## Activity
According to the lecture notes on side effects in SML, what is the name of the property that lets any expression be replaced with its value without changing the semantics of the program?

## Source extract
━━━━

Until now, we have moved in the realm of purely functional SML. Today we will to examine the consequences of this purely functional framework, and the advantages and disadvantages that we gain when we give it up.
As a reminder, let us define a side effect as an interaction between a program and its environment, interaction that results in changes in the state of the respective environment. Common side effects, which we have mentioned in class previously, consist of reading and writing data (commonly referred to as IO or input/output) or reading/resetting the system clock.
In the absence of side effects, an SML function will always execute in the same way, no matter how many times, or when it is executed. If, however, a function would have access to information that allows it to distinguish internally between its various executions, then the value returned by the function could be made dependent on such information. It is clear, for example, that if a function reads in data, the data can differ from execution to execution, allowing for different results every time the function is run. Similarly, if the function can read the system clock, its computed value (e.g. the elapsed time from a reference moment) can also be different at every call. Later today we will talk about ways in which functions can distinguish between their various runs by "remembering" information with the help of so-called "references."
The fact that in a purely functional framework an expression will always return the same value, induces the property of "referential transparency" of purely functional programs. "Referential transparency" means that at any time, any expression can be replaced with its value (and any value can be replaced with an expression that evaluates to the respective value) without changing the semantics of the program at hand.

━━━━

## Data
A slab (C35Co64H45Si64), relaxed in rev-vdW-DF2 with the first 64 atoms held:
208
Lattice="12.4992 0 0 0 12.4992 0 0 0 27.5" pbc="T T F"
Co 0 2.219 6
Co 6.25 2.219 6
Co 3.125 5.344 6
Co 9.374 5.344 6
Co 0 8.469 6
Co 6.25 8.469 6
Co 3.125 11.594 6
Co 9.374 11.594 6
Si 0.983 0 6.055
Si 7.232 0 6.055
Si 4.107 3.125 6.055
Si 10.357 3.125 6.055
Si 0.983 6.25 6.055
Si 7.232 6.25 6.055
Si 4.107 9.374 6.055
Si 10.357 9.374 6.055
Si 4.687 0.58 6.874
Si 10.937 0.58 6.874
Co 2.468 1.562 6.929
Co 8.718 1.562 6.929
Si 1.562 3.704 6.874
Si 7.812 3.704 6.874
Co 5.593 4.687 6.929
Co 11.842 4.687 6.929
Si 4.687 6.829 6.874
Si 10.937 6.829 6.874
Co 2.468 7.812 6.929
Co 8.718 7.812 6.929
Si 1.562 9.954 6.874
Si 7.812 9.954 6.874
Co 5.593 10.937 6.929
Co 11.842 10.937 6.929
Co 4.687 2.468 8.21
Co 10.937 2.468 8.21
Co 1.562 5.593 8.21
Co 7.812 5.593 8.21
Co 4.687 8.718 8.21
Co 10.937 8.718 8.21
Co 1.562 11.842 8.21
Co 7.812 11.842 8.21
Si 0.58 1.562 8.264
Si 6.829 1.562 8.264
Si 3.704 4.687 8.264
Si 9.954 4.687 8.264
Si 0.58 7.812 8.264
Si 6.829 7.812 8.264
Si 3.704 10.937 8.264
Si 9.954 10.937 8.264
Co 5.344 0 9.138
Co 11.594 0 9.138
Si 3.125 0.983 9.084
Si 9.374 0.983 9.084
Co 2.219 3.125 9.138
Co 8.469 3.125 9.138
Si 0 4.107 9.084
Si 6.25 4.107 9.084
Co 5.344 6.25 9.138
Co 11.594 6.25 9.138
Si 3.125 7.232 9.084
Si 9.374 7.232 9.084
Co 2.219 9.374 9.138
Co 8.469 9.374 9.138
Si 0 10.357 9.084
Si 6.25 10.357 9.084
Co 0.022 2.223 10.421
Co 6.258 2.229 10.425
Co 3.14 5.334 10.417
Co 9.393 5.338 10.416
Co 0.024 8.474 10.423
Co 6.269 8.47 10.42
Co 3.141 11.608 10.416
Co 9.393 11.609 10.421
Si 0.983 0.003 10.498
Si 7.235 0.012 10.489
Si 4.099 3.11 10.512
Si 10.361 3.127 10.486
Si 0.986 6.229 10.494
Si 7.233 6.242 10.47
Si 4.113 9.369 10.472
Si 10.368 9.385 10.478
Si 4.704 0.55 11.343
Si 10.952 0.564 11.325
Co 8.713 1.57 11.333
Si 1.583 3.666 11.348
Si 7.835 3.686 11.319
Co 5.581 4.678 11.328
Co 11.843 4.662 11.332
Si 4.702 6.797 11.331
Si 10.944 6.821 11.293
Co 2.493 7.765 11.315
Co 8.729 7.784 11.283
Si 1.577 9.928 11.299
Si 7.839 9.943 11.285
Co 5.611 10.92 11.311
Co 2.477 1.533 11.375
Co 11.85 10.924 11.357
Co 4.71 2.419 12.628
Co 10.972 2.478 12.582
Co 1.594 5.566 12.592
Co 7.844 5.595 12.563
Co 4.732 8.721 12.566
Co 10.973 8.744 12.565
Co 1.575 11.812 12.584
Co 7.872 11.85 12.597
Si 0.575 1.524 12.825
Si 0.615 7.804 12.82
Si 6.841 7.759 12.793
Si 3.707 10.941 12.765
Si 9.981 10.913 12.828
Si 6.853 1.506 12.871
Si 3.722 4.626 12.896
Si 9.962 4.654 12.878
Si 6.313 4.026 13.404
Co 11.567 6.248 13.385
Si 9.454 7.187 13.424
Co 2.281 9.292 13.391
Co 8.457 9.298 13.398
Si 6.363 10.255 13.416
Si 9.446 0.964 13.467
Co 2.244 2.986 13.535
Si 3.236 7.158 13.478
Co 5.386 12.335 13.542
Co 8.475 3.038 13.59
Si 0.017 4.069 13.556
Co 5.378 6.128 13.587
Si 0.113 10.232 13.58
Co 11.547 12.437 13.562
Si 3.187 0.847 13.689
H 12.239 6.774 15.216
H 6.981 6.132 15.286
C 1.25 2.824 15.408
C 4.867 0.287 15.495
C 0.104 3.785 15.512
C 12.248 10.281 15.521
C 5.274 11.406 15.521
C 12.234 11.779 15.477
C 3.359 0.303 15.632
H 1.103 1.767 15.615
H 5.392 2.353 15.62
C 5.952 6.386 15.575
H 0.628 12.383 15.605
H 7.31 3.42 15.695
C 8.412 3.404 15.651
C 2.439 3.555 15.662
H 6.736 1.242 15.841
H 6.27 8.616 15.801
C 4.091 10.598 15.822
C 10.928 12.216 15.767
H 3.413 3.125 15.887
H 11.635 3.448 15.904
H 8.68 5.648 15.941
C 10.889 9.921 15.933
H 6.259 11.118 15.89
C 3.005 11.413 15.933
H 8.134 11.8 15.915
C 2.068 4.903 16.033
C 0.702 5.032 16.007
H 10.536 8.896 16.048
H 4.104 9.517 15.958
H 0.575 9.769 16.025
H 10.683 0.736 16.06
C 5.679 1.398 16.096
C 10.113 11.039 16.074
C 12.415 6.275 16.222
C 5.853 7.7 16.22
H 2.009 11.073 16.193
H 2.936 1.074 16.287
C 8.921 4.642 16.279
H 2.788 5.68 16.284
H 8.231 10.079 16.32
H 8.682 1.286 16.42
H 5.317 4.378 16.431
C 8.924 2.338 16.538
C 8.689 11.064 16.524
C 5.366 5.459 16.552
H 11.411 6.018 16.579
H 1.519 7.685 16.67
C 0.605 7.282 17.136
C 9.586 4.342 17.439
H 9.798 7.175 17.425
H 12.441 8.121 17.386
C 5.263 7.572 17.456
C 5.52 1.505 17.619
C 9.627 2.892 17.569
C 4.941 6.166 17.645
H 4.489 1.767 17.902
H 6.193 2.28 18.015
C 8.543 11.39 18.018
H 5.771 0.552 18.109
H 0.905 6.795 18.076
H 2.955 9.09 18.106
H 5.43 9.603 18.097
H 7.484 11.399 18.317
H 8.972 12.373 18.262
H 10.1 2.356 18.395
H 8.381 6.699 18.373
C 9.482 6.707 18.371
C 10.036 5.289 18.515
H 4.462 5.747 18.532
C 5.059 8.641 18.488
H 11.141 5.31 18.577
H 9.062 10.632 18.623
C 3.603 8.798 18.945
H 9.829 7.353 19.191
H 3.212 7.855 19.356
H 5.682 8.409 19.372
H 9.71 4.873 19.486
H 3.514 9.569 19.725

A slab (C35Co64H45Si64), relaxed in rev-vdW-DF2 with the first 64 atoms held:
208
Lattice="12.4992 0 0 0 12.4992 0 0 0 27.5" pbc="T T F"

━━━━

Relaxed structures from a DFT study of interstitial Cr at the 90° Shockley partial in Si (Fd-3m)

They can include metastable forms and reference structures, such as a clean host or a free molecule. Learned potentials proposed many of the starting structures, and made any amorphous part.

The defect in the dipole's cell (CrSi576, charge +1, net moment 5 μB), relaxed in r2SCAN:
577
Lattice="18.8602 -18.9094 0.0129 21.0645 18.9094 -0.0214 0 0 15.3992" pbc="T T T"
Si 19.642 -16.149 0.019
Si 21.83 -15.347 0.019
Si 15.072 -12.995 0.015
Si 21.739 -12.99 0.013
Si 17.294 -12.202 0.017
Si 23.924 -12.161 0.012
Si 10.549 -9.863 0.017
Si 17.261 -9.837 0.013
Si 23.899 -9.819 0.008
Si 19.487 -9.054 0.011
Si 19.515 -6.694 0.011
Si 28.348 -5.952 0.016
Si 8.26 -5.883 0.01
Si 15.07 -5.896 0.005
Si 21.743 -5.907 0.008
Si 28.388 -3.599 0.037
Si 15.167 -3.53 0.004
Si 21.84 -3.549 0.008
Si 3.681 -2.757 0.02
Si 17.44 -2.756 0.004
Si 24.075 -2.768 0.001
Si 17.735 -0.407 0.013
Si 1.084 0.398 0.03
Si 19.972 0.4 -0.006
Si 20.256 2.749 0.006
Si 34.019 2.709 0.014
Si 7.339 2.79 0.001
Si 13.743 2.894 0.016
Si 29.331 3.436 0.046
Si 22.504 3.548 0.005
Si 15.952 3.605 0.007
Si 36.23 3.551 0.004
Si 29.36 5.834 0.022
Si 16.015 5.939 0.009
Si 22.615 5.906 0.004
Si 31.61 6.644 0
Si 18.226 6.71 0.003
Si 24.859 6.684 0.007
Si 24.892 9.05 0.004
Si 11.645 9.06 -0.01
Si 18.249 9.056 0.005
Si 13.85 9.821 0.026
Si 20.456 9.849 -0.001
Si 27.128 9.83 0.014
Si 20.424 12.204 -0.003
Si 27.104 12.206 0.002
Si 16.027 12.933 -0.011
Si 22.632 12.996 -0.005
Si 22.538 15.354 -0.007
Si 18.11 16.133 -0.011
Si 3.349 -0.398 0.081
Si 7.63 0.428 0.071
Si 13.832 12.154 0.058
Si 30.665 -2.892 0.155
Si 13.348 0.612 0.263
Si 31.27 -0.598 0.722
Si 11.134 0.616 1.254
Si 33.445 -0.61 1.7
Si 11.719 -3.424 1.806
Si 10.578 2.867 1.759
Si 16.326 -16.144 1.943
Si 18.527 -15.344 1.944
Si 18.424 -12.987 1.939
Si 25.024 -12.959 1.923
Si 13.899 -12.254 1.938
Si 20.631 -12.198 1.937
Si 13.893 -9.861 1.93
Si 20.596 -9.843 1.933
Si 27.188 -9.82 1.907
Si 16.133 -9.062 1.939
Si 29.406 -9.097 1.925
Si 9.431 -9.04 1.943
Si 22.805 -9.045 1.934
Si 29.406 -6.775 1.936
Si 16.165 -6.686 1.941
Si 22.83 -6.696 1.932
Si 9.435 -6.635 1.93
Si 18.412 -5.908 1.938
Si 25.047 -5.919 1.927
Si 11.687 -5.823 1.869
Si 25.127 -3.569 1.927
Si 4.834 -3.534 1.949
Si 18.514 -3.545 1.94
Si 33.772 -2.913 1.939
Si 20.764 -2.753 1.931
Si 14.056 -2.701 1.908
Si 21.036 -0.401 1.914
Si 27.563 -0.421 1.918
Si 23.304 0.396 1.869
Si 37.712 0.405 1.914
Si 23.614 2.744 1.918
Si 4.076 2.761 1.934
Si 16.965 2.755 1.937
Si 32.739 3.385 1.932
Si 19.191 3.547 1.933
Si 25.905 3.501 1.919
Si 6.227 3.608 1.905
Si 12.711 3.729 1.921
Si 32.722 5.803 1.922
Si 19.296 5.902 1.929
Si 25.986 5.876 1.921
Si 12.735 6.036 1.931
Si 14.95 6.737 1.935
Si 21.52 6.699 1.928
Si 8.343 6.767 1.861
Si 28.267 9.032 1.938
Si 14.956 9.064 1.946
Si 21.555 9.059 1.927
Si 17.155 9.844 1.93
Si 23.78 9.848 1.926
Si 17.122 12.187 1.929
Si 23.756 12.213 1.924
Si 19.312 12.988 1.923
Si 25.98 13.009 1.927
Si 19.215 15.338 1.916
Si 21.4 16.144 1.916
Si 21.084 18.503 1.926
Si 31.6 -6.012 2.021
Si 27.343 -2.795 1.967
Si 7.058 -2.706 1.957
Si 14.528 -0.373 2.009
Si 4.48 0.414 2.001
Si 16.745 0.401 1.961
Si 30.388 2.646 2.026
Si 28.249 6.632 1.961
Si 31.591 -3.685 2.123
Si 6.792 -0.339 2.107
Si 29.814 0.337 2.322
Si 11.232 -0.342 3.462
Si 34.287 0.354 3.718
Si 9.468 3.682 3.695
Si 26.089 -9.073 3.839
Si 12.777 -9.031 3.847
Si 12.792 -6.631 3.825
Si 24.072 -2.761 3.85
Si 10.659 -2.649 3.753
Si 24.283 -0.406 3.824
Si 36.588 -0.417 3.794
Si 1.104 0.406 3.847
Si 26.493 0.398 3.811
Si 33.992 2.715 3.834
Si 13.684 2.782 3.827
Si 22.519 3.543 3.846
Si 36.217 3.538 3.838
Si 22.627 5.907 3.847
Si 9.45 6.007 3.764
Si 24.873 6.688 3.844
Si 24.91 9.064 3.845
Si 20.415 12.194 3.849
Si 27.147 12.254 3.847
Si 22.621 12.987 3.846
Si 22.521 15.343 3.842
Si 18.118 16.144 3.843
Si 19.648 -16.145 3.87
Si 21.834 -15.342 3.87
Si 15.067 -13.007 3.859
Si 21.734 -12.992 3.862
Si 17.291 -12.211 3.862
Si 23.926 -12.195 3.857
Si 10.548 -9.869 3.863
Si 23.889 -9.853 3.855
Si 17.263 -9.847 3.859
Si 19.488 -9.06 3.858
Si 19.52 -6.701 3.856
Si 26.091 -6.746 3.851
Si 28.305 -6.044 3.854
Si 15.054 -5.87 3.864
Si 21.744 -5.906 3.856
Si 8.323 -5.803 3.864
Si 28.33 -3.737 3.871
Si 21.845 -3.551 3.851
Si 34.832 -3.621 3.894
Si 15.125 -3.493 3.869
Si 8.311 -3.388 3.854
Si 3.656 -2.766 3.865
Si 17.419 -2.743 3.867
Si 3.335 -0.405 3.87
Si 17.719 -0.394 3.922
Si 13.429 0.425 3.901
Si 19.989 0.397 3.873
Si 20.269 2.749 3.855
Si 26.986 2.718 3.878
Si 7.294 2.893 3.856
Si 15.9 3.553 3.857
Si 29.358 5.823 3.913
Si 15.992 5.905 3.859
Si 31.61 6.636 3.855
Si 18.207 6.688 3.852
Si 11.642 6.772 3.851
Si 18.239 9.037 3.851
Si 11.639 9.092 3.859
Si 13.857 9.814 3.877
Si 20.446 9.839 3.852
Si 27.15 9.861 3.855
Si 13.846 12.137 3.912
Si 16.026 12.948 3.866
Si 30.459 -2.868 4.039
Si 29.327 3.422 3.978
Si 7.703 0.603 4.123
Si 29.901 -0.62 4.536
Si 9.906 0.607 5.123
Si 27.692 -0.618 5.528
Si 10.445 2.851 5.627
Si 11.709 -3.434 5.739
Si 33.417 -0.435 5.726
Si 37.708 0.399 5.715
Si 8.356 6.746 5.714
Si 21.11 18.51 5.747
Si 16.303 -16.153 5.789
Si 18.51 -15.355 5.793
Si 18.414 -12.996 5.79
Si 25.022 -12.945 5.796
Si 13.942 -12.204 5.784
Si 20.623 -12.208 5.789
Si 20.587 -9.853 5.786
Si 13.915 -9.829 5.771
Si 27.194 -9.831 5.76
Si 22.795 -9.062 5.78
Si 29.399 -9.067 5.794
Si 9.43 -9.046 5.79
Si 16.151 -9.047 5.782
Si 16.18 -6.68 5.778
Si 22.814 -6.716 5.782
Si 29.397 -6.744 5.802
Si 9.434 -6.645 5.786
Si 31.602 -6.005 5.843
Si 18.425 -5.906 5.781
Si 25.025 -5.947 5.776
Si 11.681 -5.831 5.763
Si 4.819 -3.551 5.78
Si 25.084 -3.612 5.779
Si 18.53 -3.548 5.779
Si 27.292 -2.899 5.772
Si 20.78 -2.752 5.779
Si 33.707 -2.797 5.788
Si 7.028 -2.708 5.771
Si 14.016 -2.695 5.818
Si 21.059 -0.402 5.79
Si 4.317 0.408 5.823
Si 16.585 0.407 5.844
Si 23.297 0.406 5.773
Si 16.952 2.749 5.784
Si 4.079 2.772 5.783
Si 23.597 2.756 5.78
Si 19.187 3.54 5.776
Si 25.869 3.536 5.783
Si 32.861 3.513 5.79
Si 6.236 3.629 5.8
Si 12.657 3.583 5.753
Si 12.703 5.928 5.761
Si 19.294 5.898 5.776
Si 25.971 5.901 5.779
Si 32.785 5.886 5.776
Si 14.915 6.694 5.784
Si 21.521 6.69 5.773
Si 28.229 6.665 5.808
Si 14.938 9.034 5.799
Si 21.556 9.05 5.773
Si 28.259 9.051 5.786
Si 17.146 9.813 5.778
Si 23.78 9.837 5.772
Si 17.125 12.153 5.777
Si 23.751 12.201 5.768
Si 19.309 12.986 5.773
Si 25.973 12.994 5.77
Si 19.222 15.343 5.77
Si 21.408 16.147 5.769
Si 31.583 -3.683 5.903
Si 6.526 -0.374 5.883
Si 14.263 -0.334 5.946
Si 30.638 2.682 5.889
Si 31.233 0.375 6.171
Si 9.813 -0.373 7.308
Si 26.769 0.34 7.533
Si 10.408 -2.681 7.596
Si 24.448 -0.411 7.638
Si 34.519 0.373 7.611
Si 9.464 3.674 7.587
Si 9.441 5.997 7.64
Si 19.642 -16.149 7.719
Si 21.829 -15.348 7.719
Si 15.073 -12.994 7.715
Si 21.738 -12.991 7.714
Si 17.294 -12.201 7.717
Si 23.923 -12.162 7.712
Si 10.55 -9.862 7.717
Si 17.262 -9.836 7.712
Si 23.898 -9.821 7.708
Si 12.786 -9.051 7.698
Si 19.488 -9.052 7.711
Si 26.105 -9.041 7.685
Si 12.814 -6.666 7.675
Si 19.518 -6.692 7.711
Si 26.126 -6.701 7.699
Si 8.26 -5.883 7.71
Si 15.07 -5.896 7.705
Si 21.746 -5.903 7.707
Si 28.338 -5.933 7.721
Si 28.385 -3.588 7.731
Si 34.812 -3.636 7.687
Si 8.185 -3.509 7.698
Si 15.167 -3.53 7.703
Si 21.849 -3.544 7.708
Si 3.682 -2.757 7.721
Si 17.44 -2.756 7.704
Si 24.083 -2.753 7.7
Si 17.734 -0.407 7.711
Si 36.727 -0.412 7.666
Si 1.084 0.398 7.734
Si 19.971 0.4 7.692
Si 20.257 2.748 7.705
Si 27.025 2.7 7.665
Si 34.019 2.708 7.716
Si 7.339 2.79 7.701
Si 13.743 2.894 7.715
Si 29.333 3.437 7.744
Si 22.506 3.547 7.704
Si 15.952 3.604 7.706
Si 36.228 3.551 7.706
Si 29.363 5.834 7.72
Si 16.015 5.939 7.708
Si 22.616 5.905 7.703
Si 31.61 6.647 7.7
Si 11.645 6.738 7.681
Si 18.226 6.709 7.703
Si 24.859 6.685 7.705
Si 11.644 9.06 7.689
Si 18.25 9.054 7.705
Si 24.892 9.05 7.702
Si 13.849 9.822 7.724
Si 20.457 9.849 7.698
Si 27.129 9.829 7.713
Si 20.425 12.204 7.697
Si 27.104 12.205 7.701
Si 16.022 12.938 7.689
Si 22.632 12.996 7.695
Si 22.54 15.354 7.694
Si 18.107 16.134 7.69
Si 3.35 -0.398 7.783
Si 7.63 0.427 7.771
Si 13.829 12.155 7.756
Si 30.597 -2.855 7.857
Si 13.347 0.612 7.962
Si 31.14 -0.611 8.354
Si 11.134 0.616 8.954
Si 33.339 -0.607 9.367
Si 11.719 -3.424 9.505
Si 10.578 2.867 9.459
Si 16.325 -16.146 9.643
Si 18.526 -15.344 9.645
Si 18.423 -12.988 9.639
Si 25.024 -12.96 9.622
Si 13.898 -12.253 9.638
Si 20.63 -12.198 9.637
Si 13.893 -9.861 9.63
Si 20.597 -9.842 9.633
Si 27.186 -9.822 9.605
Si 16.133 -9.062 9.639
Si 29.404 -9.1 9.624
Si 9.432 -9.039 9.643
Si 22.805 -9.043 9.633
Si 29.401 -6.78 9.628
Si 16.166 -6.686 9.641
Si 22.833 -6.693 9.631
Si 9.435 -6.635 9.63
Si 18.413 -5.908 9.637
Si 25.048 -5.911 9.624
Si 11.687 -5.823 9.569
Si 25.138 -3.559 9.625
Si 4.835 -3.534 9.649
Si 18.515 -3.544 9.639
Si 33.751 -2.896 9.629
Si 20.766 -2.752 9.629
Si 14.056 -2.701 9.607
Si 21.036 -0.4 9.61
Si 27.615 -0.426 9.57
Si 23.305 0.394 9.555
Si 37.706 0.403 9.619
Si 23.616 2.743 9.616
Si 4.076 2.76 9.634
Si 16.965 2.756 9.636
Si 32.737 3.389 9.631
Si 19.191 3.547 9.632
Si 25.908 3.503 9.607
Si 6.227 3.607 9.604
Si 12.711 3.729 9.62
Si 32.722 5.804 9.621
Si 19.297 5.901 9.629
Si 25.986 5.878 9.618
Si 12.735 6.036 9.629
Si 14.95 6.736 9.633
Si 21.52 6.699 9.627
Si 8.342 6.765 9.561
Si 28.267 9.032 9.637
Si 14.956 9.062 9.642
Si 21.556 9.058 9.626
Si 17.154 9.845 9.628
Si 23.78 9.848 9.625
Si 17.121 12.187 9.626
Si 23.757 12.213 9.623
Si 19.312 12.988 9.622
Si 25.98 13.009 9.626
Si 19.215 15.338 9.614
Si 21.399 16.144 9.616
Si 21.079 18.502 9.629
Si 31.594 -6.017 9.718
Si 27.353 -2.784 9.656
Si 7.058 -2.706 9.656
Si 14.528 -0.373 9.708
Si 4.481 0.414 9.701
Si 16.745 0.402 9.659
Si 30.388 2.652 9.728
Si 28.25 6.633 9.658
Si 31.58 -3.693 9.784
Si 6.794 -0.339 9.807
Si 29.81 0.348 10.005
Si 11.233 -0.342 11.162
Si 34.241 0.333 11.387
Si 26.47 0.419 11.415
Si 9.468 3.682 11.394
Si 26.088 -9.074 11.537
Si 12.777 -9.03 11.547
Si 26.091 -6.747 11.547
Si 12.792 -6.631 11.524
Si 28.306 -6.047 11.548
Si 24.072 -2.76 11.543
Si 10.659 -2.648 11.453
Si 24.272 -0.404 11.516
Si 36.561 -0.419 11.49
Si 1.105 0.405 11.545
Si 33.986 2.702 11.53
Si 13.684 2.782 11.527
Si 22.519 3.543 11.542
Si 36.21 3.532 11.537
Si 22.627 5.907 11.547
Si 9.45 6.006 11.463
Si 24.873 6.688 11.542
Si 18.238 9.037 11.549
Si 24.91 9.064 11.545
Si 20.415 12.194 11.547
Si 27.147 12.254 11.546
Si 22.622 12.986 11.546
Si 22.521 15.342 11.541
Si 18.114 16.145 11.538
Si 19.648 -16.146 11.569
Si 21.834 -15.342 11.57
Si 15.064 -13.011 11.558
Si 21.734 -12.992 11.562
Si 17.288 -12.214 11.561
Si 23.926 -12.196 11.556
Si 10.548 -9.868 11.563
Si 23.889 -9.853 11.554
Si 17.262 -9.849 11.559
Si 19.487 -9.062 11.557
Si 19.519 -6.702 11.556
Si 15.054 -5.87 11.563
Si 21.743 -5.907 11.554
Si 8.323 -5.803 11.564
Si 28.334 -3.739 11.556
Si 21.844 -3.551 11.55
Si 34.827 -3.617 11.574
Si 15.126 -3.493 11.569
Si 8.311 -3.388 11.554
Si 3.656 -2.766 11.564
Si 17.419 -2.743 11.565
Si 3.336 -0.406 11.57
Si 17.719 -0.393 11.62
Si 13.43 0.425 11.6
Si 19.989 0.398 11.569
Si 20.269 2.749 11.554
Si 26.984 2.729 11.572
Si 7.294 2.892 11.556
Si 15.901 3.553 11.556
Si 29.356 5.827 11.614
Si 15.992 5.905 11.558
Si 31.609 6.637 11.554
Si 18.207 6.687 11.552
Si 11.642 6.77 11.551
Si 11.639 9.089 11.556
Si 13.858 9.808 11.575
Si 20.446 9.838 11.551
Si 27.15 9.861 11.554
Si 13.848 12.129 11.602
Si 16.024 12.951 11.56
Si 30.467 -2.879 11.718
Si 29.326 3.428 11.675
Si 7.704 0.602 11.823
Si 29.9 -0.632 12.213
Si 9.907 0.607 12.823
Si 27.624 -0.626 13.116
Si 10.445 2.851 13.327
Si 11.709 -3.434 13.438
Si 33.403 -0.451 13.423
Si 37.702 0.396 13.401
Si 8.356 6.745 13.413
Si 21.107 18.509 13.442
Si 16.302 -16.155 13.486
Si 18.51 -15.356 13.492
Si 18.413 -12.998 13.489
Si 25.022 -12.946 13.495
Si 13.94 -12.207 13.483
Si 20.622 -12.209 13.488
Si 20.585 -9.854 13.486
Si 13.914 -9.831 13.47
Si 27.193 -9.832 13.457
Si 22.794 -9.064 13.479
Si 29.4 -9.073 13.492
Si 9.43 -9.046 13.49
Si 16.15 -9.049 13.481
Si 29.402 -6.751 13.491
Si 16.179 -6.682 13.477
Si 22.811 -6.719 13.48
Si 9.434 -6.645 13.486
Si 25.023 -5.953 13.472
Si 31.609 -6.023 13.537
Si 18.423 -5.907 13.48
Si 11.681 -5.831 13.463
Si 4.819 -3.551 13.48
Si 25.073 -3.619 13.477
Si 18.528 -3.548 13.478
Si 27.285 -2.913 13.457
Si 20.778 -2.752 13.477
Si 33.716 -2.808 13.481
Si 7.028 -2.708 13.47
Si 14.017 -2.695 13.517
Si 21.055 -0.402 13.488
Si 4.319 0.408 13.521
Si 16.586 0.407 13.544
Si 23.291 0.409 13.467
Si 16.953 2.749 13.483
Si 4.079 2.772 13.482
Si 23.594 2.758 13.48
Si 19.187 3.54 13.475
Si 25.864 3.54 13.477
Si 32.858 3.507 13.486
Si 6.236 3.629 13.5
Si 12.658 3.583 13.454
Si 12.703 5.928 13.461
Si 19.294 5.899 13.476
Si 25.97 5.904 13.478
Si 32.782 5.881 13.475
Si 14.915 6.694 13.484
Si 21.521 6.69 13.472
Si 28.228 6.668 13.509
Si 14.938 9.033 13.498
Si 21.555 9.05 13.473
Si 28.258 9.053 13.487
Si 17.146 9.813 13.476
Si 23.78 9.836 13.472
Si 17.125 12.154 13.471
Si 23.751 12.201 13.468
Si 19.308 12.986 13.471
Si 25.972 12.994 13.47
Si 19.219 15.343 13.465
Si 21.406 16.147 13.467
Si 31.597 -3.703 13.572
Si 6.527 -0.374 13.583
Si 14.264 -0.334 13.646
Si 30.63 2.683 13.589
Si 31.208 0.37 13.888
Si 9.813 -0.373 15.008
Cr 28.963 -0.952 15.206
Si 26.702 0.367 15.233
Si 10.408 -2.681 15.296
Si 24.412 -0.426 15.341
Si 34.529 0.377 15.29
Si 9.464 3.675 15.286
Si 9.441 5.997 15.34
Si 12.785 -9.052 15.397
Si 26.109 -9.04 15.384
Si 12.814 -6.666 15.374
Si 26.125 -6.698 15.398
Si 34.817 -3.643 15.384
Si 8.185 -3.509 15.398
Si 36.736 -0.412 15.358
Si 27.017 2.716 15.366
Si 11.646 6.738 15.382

━━━━

## Written response
Referential transparency